__What to work on__
1 – Using the article on where to invest money, explain in one or two sentences why the seventh year of market expansion is called unprecedented.
2 – What is the title of the April piece in which caution was stressed, according to the article on where to invest money?

┌─ Passage for review

Where do I put my money now?

The Advocate, December 18, 1996

Where do I invest my money today? With interest rates reaching 30 year lows and stock markets reaching all-time highs? As my long-time readers may remember, I stressed caution in my April article earlier this year, "Why Some of Us Want the Stock Market to Go Down". I said that the market was high then. For some who decided to wait, they have sat back and watched approximately another 20% tacked on to an already high market. So much for playing it safe.

We are witnessing another baby boomer phenomenon. The markets are going to begin their seventh year of expansion. This is unprecedented. The longest run previous to this was six years. We are about to extend that one year. What the boomers did to the real estate market of the 80s, they appear to be doing to the stock market. It seems again to be a case of demographics. Another thing this gorup has in common beyond their enormous economic clout, is the fact they have never experienced a depression or a major world war. They are more entrepreneurial and not affraid to take risks or at least more willing to take risks than their parents. A new phrase has been gained "Boomernomics".

Twenty-five years ago, Canadian and American baby boomers born in the late 1940s and early 1950s found jobs and bought cars. They married and had children. They then bought houses and furniture. Competing against each other, they pushed up the prices of cars, furniture and other goods. They helped create double digit interest rates. When they bought houses in large numbers, they helped create a massive bull market in real estate which lasted until the late 1980s.

└─
┌─ Dataset

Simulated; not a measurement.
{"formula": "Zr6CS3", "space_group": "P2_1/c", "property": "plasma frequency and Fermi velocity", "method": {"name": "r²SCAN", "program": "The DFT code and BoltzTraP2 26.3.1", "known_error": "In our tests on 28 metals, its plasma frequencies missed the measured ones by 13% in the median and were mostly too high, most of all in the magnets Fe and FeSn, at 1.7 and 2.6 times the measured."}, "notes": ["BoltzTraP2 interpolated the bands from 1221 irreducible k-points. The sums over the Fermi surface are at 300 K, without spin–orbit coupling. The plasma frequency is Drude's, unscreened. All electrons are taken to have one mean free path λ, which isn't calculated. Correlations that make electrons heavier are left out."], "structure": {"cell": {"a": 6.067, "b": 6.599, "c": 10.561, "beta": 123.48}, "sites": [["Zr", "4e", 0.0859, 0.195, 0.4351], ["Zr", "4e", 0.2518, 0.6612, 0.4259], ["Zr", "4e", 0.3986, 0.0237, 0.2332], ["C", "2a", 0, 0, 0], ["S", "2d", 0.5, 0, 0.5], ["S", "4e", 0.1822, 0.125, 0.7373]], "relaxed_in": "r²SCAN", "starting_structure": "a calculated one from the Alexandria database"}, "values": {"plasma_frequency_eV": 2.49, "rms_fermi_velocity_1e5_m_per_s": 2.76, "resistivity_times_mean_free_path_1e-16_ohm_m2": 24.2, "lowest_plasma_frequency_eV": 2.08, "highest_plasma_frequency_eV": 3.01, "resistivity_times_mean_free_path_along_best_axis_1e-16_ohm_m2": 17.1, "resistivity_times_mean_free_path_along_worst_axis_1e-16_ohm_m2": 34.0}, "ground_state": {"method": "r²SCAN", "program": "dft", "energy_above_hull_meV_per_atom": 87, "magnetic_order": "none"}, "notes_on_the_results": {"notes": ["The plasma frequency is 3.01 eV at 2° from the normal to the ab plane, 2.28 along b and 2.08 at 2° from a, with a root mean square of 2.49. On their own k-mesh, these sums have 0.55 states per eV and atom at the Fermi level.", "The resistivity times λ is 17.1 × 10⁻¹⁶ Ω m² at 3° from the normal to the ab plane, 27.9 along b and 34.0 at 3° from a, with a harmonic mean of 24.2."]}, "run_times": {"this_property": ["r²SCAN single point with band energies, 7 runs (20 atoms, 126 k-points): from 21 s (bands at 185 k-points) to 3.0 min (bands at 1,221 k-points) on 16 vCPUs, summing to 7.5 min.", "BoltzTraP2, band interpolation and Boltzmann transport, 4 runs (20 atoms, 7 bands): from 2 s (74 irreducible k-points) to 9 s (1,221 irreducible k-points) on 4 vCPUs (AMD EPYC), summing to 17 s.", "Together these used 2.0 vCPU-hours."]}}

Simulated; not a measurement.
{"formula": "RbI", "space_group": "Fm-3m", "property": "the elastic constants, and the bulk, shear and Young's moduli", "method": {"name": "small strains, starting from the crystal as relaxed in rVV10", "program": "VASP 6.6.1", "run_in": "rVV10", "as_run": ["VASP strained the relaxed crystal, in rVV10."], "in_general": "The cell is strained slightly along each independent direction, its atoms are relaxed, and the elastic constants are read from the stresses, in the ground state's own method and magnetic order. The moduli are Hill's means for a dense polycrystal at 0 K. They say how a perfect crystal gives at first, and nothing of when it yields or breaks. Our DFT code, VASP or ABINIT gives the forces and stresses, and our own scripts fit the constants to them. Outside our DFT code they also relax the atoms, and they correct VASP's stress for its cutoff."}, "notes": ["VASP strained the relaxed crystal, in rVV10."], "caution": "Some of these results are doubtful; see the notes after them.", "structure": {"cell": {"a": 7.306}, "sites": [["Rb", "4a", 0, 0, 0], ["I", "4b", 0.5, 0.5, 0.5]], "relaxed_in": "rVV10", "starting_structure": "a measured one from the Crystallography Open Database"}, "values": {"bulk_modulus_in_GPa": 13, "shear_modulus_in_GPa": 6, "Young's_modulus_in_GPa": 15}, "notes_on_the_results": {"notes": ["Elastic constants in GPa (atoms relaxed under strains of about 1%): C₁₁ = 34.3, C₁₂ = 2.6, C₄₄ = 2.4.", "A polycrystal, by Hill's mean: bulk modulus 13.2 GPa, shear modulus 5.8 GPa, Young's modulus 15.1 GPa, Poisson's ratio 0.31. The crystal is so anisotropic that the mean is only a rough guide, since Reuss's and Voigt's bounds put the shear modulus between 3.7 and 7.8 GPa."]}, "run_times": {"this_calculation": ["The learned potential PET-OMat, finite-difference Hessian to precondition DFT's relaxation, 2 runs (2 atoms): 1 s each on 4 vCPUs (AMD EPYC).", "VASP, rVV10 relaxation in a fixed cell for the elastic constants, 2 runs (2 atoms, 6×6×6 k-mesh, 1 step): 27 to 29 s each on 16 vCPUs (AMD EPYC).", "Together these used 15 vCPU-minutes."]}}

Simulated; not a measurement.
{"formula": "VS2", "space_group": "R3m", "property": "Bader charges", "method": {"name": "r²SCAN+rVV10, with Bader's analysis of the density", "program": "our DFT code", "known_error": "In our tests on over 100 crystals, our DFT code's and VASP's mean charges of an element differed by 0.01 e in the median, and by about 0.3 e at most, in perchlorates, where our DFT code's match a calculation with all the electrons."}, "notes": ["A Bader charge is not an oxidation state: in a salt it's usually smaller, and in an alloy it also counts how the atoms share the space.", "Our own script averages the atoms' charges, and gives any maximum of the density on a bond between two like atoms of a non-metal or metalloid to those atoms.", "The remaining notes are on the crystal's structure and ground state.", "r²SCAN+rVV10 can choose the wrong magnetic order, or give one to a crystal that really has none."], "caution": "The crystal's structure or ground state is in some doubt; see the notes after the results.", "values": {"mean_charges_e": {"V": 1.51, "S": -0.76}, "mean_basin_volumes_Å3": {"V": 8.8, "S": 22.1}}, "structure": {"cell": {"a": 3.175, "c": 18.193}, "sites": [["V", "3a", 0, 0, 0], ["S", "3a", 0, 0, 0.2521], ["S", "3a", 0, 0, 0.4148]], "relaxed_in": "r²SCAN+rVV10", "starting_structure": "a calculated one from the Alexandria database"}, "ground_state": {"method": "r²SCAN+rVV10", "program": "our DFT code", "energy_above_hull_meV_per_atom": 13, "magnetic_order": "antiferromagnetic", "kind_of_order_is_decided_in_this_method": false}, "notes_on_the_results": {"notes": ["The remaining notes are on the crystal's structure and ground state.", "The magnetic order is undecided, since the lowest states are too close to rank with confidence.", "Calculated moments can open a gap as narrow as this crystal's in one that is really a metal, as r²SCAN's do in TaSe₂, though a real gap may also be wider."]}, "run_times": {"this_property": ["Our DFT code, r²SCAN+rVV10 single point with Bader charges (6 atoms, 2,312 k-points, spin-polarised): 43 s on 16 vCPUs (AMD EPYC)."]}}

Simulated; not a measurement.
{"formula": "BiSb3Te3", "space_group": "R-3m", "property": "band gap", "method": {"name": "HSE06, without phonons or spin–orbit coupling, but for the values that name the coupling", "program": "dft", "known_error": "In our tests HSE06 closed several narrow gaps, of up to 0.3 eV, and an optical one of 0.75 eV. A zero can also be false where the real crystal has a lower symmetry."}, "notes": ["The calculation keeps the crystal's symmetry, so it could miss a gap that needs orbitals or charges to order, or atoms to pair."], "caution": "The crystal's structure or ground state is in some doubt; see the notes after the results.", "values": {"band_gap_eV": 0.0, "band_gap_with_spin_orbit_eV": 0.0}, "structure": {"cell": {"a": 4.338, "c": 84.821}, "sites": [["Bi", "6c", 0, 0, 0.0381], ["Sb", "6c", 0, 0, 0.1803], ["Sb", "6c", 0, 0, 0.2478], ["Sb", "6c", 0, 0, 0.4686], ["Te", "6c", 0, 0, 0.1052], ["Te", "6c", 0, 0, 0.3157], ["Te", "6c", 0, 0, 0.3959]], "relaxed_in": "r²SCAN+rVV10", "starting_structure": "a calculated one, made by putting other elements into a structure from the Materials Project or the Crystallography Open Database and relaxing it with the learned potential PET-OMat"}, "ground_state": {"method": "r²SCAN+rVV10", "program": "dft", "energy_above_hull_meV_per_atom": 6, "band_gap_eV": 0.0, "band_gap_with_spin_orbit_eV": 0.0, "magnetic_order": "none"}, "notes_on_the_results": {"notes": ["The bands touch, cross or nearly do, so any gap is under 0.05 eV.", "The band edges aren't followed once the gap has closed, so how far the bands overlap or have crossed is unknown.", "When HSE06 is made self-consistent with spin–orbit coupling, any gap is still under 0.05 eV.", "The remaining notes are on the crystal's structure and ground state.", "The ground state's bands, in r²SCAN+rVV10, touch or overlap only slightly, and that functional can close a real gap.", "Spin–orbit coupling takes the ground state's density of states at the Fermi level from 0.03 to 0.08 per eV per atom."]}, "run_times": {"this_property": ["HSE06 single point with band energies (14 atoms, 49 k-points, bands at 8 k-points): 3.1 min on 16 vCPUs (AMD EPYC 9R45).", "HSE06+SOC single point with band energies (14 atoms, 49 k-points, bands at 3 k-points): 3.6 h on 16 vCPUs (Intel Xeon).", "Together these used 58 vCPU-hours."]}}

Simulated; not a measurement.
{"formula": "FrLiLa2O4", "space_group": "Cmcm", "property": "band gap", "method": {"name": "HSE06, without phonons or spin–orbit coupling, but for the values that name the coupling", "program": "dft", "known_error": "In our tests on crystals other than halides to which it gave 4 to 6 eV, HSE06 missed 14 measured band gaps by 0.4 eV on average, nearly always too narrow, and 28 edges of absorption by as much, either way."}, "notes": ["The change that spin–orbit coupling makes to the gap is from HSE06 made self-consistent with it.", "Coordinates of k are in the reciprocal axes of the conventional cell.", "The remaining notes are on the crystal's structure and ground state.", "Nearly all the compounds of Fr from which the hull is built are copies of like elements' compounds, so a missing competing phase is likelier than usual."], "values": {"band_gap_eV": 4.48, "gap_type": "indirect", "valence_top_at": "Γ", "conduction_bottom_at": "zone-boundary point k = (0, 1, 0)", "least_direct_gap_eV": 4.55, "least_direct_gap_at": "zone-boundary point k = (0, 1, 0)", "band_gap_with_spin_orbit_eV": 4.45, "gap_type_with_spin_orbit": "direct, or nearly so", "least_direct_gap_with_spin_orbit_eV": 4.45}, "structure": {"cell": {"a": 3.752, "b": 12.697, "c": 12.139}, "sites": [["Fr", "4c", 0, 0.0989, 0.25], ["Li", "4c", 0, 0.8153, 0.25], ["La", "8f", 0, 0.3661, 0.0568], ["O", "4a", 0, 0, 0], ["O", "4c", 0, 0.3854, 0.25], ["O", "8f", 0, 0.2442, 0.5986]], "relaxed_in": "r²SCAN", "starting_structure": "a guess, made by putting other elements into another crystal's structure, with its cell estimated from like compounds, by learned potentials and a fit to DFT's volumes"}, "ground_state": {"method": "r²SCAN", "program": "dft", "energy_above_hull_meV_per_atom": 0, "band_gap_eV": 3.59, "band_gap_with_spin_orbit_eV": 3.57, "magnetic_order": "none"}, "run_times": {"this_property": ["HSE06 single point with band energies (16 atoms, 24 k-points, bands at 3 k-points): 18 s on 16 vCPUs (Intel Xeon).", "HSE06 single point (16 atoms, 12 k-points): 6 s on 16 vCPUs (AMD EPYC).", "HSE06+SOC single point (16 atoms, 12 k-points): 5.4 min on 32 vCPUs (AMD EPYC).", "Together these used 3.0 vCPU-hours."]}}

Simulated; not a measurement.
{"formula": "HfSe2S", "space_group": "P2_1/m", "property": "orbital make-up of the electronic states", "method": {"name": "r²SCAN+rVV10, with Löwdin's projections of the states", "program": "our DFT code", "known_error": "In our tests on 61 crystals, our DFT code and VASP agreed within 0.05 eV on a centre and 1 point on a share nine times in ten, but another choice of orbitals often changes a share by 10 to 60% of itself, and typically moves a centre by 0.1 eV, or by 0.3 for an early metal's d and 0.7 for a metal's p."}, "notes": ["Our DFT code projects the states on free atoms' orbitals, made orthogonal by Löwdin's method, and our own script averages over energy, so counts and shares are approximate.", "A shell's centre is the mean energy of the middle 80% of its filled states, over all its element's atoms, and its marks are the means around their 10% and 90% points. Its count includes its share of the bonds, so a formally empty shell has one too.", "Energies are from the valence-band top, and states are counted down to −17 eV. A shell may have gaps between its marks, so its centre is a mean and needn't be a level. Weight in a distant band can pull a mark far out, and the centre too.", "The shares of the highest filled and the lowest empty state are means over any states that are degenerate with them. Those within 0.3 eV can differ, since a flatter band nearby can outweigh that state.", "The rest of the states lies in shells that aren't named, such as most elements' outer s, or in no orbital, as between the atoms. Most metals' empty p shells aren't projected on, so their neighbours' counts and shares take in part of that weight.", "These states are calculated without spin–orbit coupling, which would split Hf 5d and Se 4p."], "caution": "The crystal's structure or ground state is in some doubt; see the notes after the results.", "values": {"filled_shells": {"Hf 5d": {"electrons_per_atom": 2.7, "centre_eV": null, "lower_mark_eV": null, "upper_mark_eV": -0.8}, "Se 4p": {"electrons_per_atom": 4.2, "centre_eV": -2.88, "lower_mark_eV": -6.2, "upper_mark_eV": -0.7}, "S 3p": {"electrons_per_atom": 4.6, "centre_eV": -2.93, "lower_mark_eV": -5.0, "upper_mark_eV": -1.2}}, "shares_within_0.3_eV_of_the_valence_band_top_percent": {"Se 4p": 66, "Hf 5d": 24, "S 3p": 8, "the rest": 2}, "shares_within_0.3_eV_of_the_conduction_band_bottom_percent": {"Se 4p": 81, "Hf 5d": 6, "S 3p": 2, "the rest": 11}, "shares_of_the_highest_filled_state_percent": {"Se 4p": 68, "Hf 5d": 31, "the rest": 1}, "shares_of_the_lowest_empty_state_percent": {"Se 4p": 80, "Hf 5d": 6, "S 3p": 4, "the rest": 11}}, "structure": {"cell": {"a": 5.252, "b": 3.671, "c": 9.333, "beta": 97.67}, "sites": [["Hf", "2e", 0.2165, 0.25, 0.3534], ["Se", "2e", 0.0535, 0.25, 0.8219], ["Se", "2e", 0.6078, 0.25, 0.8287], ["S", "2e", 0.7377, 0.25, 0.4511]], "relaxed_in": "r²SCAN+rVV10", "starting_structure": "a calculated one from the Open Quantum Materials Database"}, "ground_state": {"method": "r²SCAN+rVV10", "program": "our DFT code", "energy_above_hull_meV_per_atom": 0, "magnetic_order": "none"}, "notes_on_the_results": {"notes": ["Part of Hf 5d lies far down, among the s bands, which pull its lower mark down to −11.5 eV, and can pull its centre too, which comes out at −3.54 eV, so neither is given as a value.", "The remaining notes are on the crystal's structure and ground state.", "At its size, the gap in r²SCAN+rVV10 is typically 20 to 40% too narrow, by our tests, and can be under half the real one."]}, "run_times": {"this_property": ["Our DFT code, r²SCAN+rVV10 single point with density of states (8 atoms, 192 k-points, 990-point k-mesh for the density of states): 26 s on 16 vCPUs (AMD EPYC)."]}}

└─

__Answers to each task__
1 – The longest run before this one was six years, so a seventh year of expansion extends past it by one year.

2 – "Why Some of Us Want the Stock Market to Go Down"